* PROBLEM STATEMENT:
In the forum thread on reordering XML elements below, what does the second answer suggest using instead of coding it in Java?

* PROVIDED TEXT:

★ ★ ★ ★ ★ ★ ★

如何对节点元素重新排序，使其与xsd：sequence顺序匹配？

Question

Is there any way to reorder elements in a Node objects such that they match an xsd:sequence order? I've read through the docs for Node.normalize , but it doesn't seem to perform that function. Is there something else that can be done?

I believe that it can be done with XSLT, but it would sound like an overly convoluted solution to use XSLT, and a special java-xlst parser to perform the manipulation as opposed to having something native in java.

Or would I actually need to code a complex function to do the processing for me?

Answer 1

If I read your question correctly, what you want is rather a "magical" (as in a simple) way of getting nodes re-arranged according to an external XSD, as opposed to a way to move nodes around using some XML API.

If true, then I am not aware of any API that provides a generic way to achieve such a thing. It is also not a trivial piece of programming, given the complexity of the content models XSD is able to describe.

It is also, under very simple circumstances, virtually impossible to solve. Think of this very simple example: imagine a content model made up of two choices, i) sequence a - b - c , ii) sequence b - c - a. The XML content comes in the order c - b - a (as per your requirement, you want to take in invalid XML, and make it valid). In this example, which is the right way to do it?

Of course, I am not saying this is your scenario. I am simply trying to point out why no one, as far as I know, has come up with a solution to such a problem.

If your content model under the sequence is rather trivial, thus allowing for an unambiguous way of solving it irrespective of the sequence in which your XML arrives, or if the XML content comes in a known, but wrong way, all the time, then you have to code it using your preferred approach to XML manipulation - but I would suggest, don't try to make it generic, it is just going down the rabbit hole ;)....

Answer 2

If you only have xs:sequence to worry about, and not choice/repetition, and so long as the schema isn't written to use lots of complex features like named model groups and substitution groups and wildcards, then it shouldn't be too difficult, at any rate if you use XSLT 2.0 or XQuery and forget about trying to code it in Java. If the variable $seq is an xs:sequence element, then the sort key for an element named $E is "count($x/xs:element[(@name|@ref)=$E]/preceding-sibling::*", so you can just plug this expression into an xsl:sort as

<xsl:for-each select="*">
  <xsl:sort select="count($seq/xs:element[(@name|@ref)=local-name(current())]/preceding-sibling::*"/>
  ...

★ ★ ★ ★ ★ ★ ★

* INFORMATION SHOWN:
According to DFT-r2SCAN, Tl2CuBeF6 in Cmcm, No. 63 has a maximum magnetic moment on an individual atom of 0.77 μB, a magnetic polarization J of 0.07 T and an energy change from FM to the most stable non-FM ordering of 0.0 meV per magnetic atom. At the r2SCAN+U level, K2NaMnF6 in P4/mnc, No. 128 (remark: the magnetic order is undecided) shows a net magnetic moment μ of 0.40 μB per atom. According to r2SCAN+U, quadruple perovskite YCu3Fe4O12 in Im-3, No. 204 has a maximum magnetic moment on an individual atom of 3.90 μB, a magnetic polarization J of 0.00 T and an energy change from FM to the most stable non-FM ordering of -200 meV per magnetic atom. At the DFT-r2SCAN level, Co2Pd2Pt6Si in P4/mmm, No. 123 shows an enthalpy of formation of -0.24 eV per atom. At the r2SCAN+rVV10 level, TlCu2Br3 in Cc, No. 9 shows a bulk modulus of 30 GPa. At the DFT-PBE level, Ag2Se in Fd-3m shows a calculated density of 2.62 g/cm^3, a signed distance to the hull of all other phases (positive above) of 121 meV per atom and a cohesive energy per atom of 2.53 eV per atom. Experimentally, Ag2Se (P212121) has a density of 8 g/cm³ and a cohesive energy of 2.91 eV per atom (heats of formation). At the DFT-r2SCAN level, Dy2CoMnO6 in P21/m, No. 11 shows a maximum spin polarization of the current over all directions of 0.0 %, a largest altermagnetic band splitting of 0.00 eV, a mean altermagnetic band splitting of 0.000 eV and an altermagnetic (AM) stabilisation energy ΔE = min(E_non-AM) − min(E_AM) of -22.3 meV per magnetic atom. At the DFT-HSE06 level, KLiF2 in I41/amd, No. 141 shows a calculated bandgap energy of 8.38 eV. At the DFT-PBEsol level, LiCaC2N in C2/m, No. 12 shows a net magnetic moment μ of 0.00 μB per atom. According to DFT-r2SCAN, CaHf(BO3)2 in P63/m, No. 176 has a calculated density of 4.90 g/cm^3, a signed distance to the hull of all other phases (positive above) of 17 meV per atom and a cohesive energy per atom of 6.97 eV per atom. According to DFT-r2SCAN, YNiGa in P-62m, No. 189 has a calculated density of 6.81 g/cm^3, a signed distance to the hull of all other phases (positive above) of 31 meV per atom, a cohesive energy per atom of 4.50 eV per atom and a N(E_F) of 0.77 per eV per atom. At the r2SCAN+rVV10 level, cubic barium dichloride in Fm-3m, No. 225 shows a bulk modulus of 34 GPa. Experimentally, BaCl2 (Pnma) has a bulk modulus of 47.2 GPa. According to DFT-r2SCAN, CaCo2Ge2 in I4/mmm, No. 139 has a V/N of 15.9 A^3/atom. At the r2SCAN+rVV10 level, Ba2Fe2O5 in I-42m shows an energy change from FM to the most stable non-FM ordering of -333 meV per magnetic atom. According to DFT-HSE06, V4O7 in P-1 has a calculated lowest direct bandgap of 1.54 eV and a calculated density of 4.75 g/cm^3. In experiments on V4O7 (P-1), the band gap is 0.15 eV. According to r2SCAN+rVV10, CaNi2AlO6 in C2, No. 5 has a calculated density of 4.12 g/cm^3 and a cohesive energy per atom of 5.40 eV per atom.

DFT results

Calculations on trigonal Ce2SnO6 (space group P-3m1, No. 164) with PET-OMat-S (machine-learned potential) yield a V/N of 13 Å3/atom.
With LDA, we obtain for CdAl2SnO6 (space group P-6m2) a V/N of 12 Å3/atom.
Measurements on Ga2AlN3 (alloy, P63mc) find a band gap of 4.09 eV (film, photoluminescence peak). Calculations on hexagonal Ga2AlN3 (space group P6_3mc, No. 186) (-3% isotropic strain within the (10-10) plane) with HSE06@PBE yield a calculated minimum vertical band gap of 4.061 eV.
With WC, we obtain for Sr2RuO2S2 (space group I4/mmm) a net magnetization of 0.3 μB per atom.
With rev-vdW-DF2, we obtain for trigonal platinum diselenide (PtSe2) (space group P-3m1, No. 164) (fixed SnSe2 cell) a C11 of 104.9 GPa, a C12 of 19.77 GPa, a C13 of -1.34 GPa, a C33 of -4.90 GPa and a C44 of 3.81 GPa.
With MACE-MPA-0 (machine-learned potential), we obtain for tetragonal CaCu2GeSe4 (space group I-4, No. 82) a V/N of 25 Å3/atom.
With SevenNet-l3i5 (machine-learned potential), we obtain for tetragonal Y2PtZn (space group P4/mmm, No. 123) (+1% isotropic strain within the (001) plane) (remark: without LO-TO splitting) a highest phonon wavenumber at q = 0 (without LO–TO splitting) of 175 cm-1.
With GGA-PBE, we obtain for BaMnS3 (space group P63/mmc) (no spin) a lattice parameter a of 6.648 Å, a c lattice constant of 5.572 Å, a theoretical density of 4.492 g/cm3 and a ⟨dNN⟩ of 2.505 Å.
Calculations on GeSi3O8 (space group P3) (+1.6% uniaxial strain along [0001], other dimensions held) with LDA yield a directionally averaged hole effective mass (harmonic mean) of 1.803 m0.
With GGA-PBEsol, we obtain for cubic Mg2AgCd (space group Fm-3m, No. 225) (under 8 GPa) a lattice parameter a of 6.492 Å, a theoretical density of 6.528 g/cm3 and a ⟨dNN⟩ of 2.811 Å.
With vdW-DF2, we obtain for 4H-gold (space group P6_3/mmc, No. 194) a near-Fermi-level density of states (DOS, window half-width ≈ 0.2 eV) of 0.291 states/eV per atom.
Calculations on Al2SbAs (space group P-4m2) with r²SCAN yield an E_form of -0.4 eV atom⁻¹.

Calculated properties

1. beta-SrCN2 (space group R-3m): r2SCAN formation energy -0.99 eV/atom [lab value: SrCN2 (phase not stated): formation enthalpy = -72.5 kcal/mol (298 K)]
2. MnGeAs2 (space group I-42d): r2SCAN+D4 formation energy -0.20 eV/atom
3. Gd-Ni compound GdNi (space group Cmcm): revPBE+D3 formation energy -0.39 eV/atom [lab value: formation enthalpy = -60 kJ/mol (298 K, high temperature calorimetry)]
4. indium fluoride InF3 (space group R-3c): r2SCAN formation energy -2.80 eV/atom [lab value: formation enthalpy = -1189 kJ/mol, or -3.081 eV/atom]
5. strontium magnesium tin selenide SrMgSnSe4 (space group Fdd2): vdW-DF-cx formation energy -1.11 eV/atom
6. RbTiO(PO4) (space group Pna21): revPBE formation energy -2.45 eV/atom
7. barium thulium zinc oxide BaTm2ZnO5 (space group Pnma): PBE formation energy -2.90 eV/atom
8. Hf-Sn compound Hf5Sn3 (space group P63/mcm): optB86b-vdW formation energy -0.40 eV/atom
9. uranium ruthenium silicide URu2Si2 (space group I4/mmm): BLYP formation energy -0.61 eV/atom
10. Cu3Au-type CrPt3: BEEF-vdW formation energy -0.25 eV/atom
11. zero-dimensional perovskite Cs4PbBr6: HSE06 formation energy -1.72 eV/atom
12. mixed-valence perovskite CsAuBr3: r2SCAN formation energy -1.04 eV/atom
13. Hf3Ge2 (space group P4/mbm): PBE formation energy -0.69 eV/atom
14. cotunnite (PbCl2): r2SCAN, corrected for spin-orbit coupling formation energy -1.29 eV/atom [lab value: formation enthalpy = -359.4 kJ/mol (298 K)]
15. Rb2ZrF6 (space group P-3m1): PBE formation energy -3.40 eV/atom
16. fluorite-type LaH2 (space group Fm-3m): HSE06 formation energy -0.73 eV/atom [lab value: formation enthalpy = -208 kJ/mol (roughly)]
17. defect chalcopyrite CdGa2S4 (space group I-4): r2SCAN+rVV10 formation energy -0.84 eV/atom
18. CsInCl3 (space group I4/m): MS2 formation energy -1.56 eV/atom
19. calcium copper oxide Ca2CuO3 (space group Immm): r2SCAN+rVV10 formation energy -2.47 eV/atom
20. tetragonal V5Si3: RPBE formation energy -0.57 eV/atom [lab value: formation enthalpy = -401.7 kJ/mol]
21. L12 PdAu3: optB86b-vdW formation energy -0.07 eV/atom [lab value: PdAu3 (alloy, Fm-3m): formation enthalpy = -32 kJ/mol (298 K, direct reaction calorimetry)]
22. cubic Laves phase LuAl2 (space group Fd-3m): r2SCAN formation energy -0.54 eV/atom
23. inverse Heusler Fe2CoSi (space group F-43m): r2SCAN+D3 formation energy -0.35 eV/atom
24. potassium silicide K4Si23 (space group Pm-3n): rev-vdW-DF2 formation energy -0.04 eV/atom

Calculated properties

PBEsol+D3(BJ) run on BeCd4STe4 (Imm2) finished: calculated band gap = 0.5 eV
HSE12s run on InGa2Al2As5 (I-4m2) finished: calculated band gap = 1.6 eV
HSE06+D3(BJ) run on 1T-HfS2, at 6 GPa finished: calculated band gap = 1.2 eV; vs experimental value: HfS2 (P-3m1) at ambient pressure: band gap 1.9 eV
hybrid DFT (HSE06) run on PdAg (P-6m2) finished: calculated band gap = 0.0 eV
DFT (LDA) run on MgZn4SeTe4 (Imm2), +2.4% uniaxial strain along [001], other dimensions held finished: calculated band gap = 1.1 eV
DFT (r2SCAN) run on Sn3SiGe4 (Amm2), -0.5% equibiaxial strain in (100) finished: calculated band gap = 0.0 eV
hybrid DFT (HSE06) run on TiAl3-type TaNi3, -2.4% equibiaxial strain in (001) finished: calculated band gap = 0.0 eV
r2SCANh run on Zr3S5Se (R3) finished: calculated band gap = 1.6 eV
rev-vdW-DF2 run on CaAg2P (Cm) finished: calculated band gap = 0.0 eV
LC-ωPBE run on Rb3OI (Pm-3m) finished: calculated band gap = 6.9 eV
DFT (PBEsol) run on NaCdPSe4 (I-4), keeping the NaCdPS4 lattice finished: calculated band gap = 1.7 eV
DFT (r2SCAN) run on ZrSi2O6 (Cm), on the lattice of ZrTi2O6 finished: calculated band gap = 3.6 eV
hybrid DFT (HSE06) run on GdGaO3 (R-3c) finished: calculated band gap = 5.8 eV
RS-DDH run on GaAl2P3 (Imm2) finished: calculated band gap = 2.2 eV
evGW0@PBEsol run on Tl4H2SeSBr2 (Pm) finished: calculated band gap = 2.7 eV
hybrid DFT (HSE06) run on In2Ga3AlAs6 (Pmm2) finished: calculated band gap = 1.0 eV
TASK run on chalcopyrite-type ZnSiP2, under uniaxial strain of +1.6% in the [100] direction finished: calculated band gap = 1.9 eV; vs experimental value: unstrained ZnSiP2 (I-42d): band gap 2.2 eV (approximate value)
M06-SX run on Hg2Zn3Se2Te3 (R3m), keeping the Cd2Zn3Se2Te3 lattice finished: calculated band gap = 0.4 eV
HSE03 run on Ba2As (I4/mmm), -1.5% equibiaxial strain in (100) finished: calculated band gap = 0.0 eV
N12-SX run on Y2Pt3AuAl2 (P3m1) finished: calculated band gap = 0.0 eV
hybrid DFT (HSE06) run on Ag2CuSn (Imm2) finished: calculated band gap = 0.0 eV
PBEsol+DMFT run on ScNi2In (Immm) finished: calculated band gap = 0.0 eV
MS0 run on ScGa4N5 (I-4m2), on the lattice of ScAl4N5 finished: calculated band gap = 2.3 eV
rSCAN run on GaAlPAs (R3m), uniaxial [0001] strain of -3%, laterally clamped finished: calculated band gap = 1.5 eV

Simulation summary

When IrPdB (Fdd2) is measured, the volume is 12.26 Å³/atom (diffraction). Within r2SCAN, orthorhombic iridium palladium boride (IrPdB) [Fdd2] is found to have a volume of 12.4 Å³/atom.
When c-BAs (+2.25% shear, axes [110] and [001]) is calculated with LDA, the hole mass (harmonic mean over directions) is 0.234 m_e, the energy relative to the unstrained cell is 3.272 meV/atom and the shear stress is 3.474 GPa.
We ran GGA-PBE on Zn6S5Te (Cm, no. 8) and found that its hole mass (harmonic mean over directions) is 0.318 m_e.
We ran LDA on Sn3SiO8 (Immm, no. 71) and found that its hole mass (harmonic mean over directions) is 1.394 m_e.
When Pb2SnZrO6 (P4/mmm, no. 123) is calculated with GGA-PBEsol (remark: doubtful), the hole mass (harmonic mean over directions) is 1.624 m_e.
When Ge2SiN4 (Cc, no. 9) (-2% strain applied along the [010] axis) is calculated with LDA (remark: doubtful), the hole mass (harmonic mean over directions) is 1.333 m_e.
When SnSiO4 (P2, no. 3) (+0.75% strain applied along the [010] axis) is calculated with GGA-PBEsol (remark: doubtful), the hole mass (harmonic mean over directions) is 4.956 m_e.
When MgCdS2 (R3m, no. 160) is calculated with GGA-PBE, the hole mass (harmonic mean over directions) is 0.473 m_e.
We ran revPBE+D3(BJ) on Ga2SeS (P-6m2, no. 187) (-2% strain applied along the [1-100] axis) and found that its hole mass (harmonic mean over directions) is 0.336 m_e.
When TlSbO2 (P4mm, no. 99) is calculated with PBEsol+D3(BJ), the hole mass (harmonic mean over directions) is 0.706 m_e.
We ran GGA-PBEsol on Sc2ZnO4 (R3m, no. 160) and found that its hole mass (harmonic mean over directions) is 1.022 m_e.
When NaLiBi2O6 (R3) is calculated with r²SCAN (remark: doubtful), the hole mass (harmonic mean over directions) is 6.223 m_e.
When Sn2Ge2SSe3 (Pm, no. 6) is calculated with r2SCAN+rVV10, the hole mass (harmonic mean over directions) is 0.432 m_e.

Simulation summary

We ran r2SCAN with spin-orbit coupling on LaPtGe (I4₁md, no. 109) and found that its average spin splitting at the Fermi level (r2SCAN) is 144 meV.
DFT results

HSE06 hybrid DFT run on SrIF (R-3m) finished: calculated Eg^dir = 4.14 eV
r2SCAN+rVV10 run on Li3BF2 (P-6m2) finished: average volume per atom = 9.3 A^3/atom
r2SCAN+U run on MgNiF5 (P-1) finished: calculated band-gap energy = 1.64 eV
optB86b-vdW run on TlOCl (R-3m) finished: area-normalized exfoliation energy = 17.4 meV Å⁻², electron affinity χ of an isolated single layer = 6.96 eV
rev-vdW-DF2 run on C3H2S3 (P1) finished: net spin moment = 0.00 μ_B/atom
the learned potential PET-OMATPES, at its own relaxed structure and not DFT's run on FeMo4N7 (P-3) finished: equilibrium volume predicted by a machine-learned interatomic potential = 11.93 A^3/atom, MLIP formation energy (MLIP-relaxed structures) = -0.227 eV per atom, energy relative to competing phases from a machine-learning potential at its own optimized geometries = 219 meV atom⁻¹
r2SCAN+rVV10 run on ZnSi(OH)6 (R3) finished: net spin moment = 0.00 μ_B/atom
HSE06 hybrid DFT run on Be3Ga2B2S9 (P1) finished: calculated band-gap energy = 3.55 eV
r2SCAN meta-GGA run on Li2MnOsO6 (R3) finished: average volume per atom = 9.2 A^3/atom
DFT (PBE) run on Y2CoAlO6 (P2_1/m) finished: average volume per atom = 10.5 A^3/atom
HSE06 hybrid DFT run on Lu2BeZrO6 (Cmc2_1) finished: net spin moment = 0.00 μ_B/atom
r2SCAN meta-GGA run on CaScAs2 (R-3m), spin-unpolarized finished: average volume per atom = 23.4 A^3/atom
r2SCAN+D4 run on H2SeO3 (P-1) finished: ρ = 3.18 g/cm3, decomposition energy (negative if stable) = 11 meV atom⁻¹ [observed: H2SeO3 (P212121): density = 3 g/cm³ (288 K)]
HSE06 hybrid DFT run on NaAuO2 (C2/m) finished: calculated Eg^dir = 3.42 eV
r2SCAN with independent particles and HSE06's gap, at long wavelengths run on KLiSi2O5 (P2_1), gap: HSE06, wavelength: 589, thickness: 500 finished: independent-particle refractive index in the long-wavelength limit = 1.53, IPA birefringence Δn(0) in the static limit = 0.015 [observed: KLiSi2O5 (phase not stated): refractive index = 1.54 (at 589 nm, greatest principal value)]
r2SCAN+U run on SrMnGeO5 (C2/c) finished: heat of formation = -2.31 eV per atom
DFT (PBE) run on LiMnSnO4 (Imma) finished: heat of formation = -1.73 eV per atom
r2SCAN meta-GGA run on BaMnAsF (P4/nmm) finished: modulus of rigidity (G) = 32 GPa, tensile modulus = 80 GPa
r2SCAN+rVV10 run on AuGaTe2 (I-42m) finished: average volume per atom = 31.2 A^3/atom
DFT (PBE) run on RuP3 (Im-3) finished: net spin moment = 0.00 μ_B/atom
HSE06 hybrid DFT run on NiH2F4 (Fdd2) finished: calculated Eg^dir = 6.46 eV, ρ = 3.17 g/cm3
r2SCAN meta-GGA run on EuIr2B2 (Fddd) finished: bulk elastic modulus = 187 GPa
r2SCAN meta-GGA run on MgWSi2 (P4/mmm) finished: average volume per atom = 15.5 A^3/atom
DFT (PBE) run on CsCrCl3 (Pm-3m) finished: maximum local magnetic moment = 3.53 μ_B, magnetization = 0.36 T, modulus of the electron spin polarization P(EF) = 100 %, energy of the lowest non-ferromagnetic order relative to the ferromagnetic state = 82 meV per magnetic atom [observed: CsCrCl3 (phase not stated): ordered moment = 3.2 μB (for Cr, neutron diffraction)]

{"compound": "trigonal InNi2AgSb", "space_group": "P3m1, no. 156", "method": "MS-PBEl", "average volume per atom [Å^3/atom]": 16.9}
{"compound": "BCT-zinc oxide", "method": "hybrid DFT (HSE06)", "calculated minimum direct energy gap [eV]": 2.345, "experiment": "ZnO (wurtzite, P63mc): band gap = 3.37 eV (bulk)"}
{"compound": "monoclinic CdTlNaS2", "space_group": "C2/m, no. 12", "method": "BEEF-vdW", "formation energy from the elements [eV atom⁻¹]": -0.75}
{"compound": "SnGe3", "space_group": "Cm", "method": "DFT-LDA", "average volume per atom [Å^3/atom]": 24.5}
{"compound": "tetragonal SnMg2SiP4", "space_group": "I-4, no. 82", "method": "DFT (PBEsol)", "remark": "doubtful", "effective mass of electrons [m0]": 0.59}
{"compound": "dhcp palladium", "space_group": "P6_3/mmc, no. 194", "method": "GFN1-xTB (tight binding)", "wavenumber of the lowest-lying optical phonon at the Brillouin zone centre (negative if imaginary) [cm^-1]": 39.13}
{"compound": "rhombohedral Zn4CuY", "space_group": "R3m, no. 160", "method": "hybrid DFT (HSE06)", "wavenumber of the lowest-lying optical phonon at the Brillouin zone centre (negative if imaginary) [cm^-1]": 73.10}
{"compound": "tetragonal PdLaGe2Si", "space_group": "I4mm, no. 107", "system": "-2% biaxial strain in the (100) plane", "method": "DFT (PBEsol)", "average volume per atom [Å^3/atom]": 18.7}
{"compound": "monoclinic titanium triselenide", "space_group": "P2_1/m, no. 11", "system": "+1.2% shear strain between [010] and [100]", "method": "GFN1-xTB (tight binding)", "DOS within ~0.2 eV of EF [states/eV per atom]": 0.211}
{"compound": "monoclinic MoTa5", "space_group": "P2/m, no. 10", "method": "r2SCAN+D3(BJ)-ATM+SOC", "average volume per atom [Å^3/atom]": 17.4}
{"compound": "orthorhombic Sr3SeTe2", "space_group": "Immm, no. 71", "method": "DFT (r2SCAN)", "ρ [g/cc]": 4.668, "mean nearest-neighbour distance [Å]": 3.236, "lattice constant a [Å]": 4.627, "b-axis length [Å]": 6.584, "cell parameter along the c axis [Å]": 13.94, "⟨d⟩ from the Sr site to its 6 NNs [Å]": 3.285}
{"compound": "trigonal InHgRbBr6", "space_group": "P312, no. 149", "system": "on the lattice of CsHgInBr6", "method": "DFT (r2SCAN)", "wavenumber of the lowest-lying optical phonon at the Brillouin zone centre (negative if imaginary) [cm^-1]": 30.37, "⟨ε∞⟩": 3.074, "long-wavelength refractive index n∞ averaged over polarisation directions": 1.753}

★ ★ ★ ★ ★ ★ ★

* SOLUTION FOR THIS PROBLEM:
XSLT 2.0 or XQuery.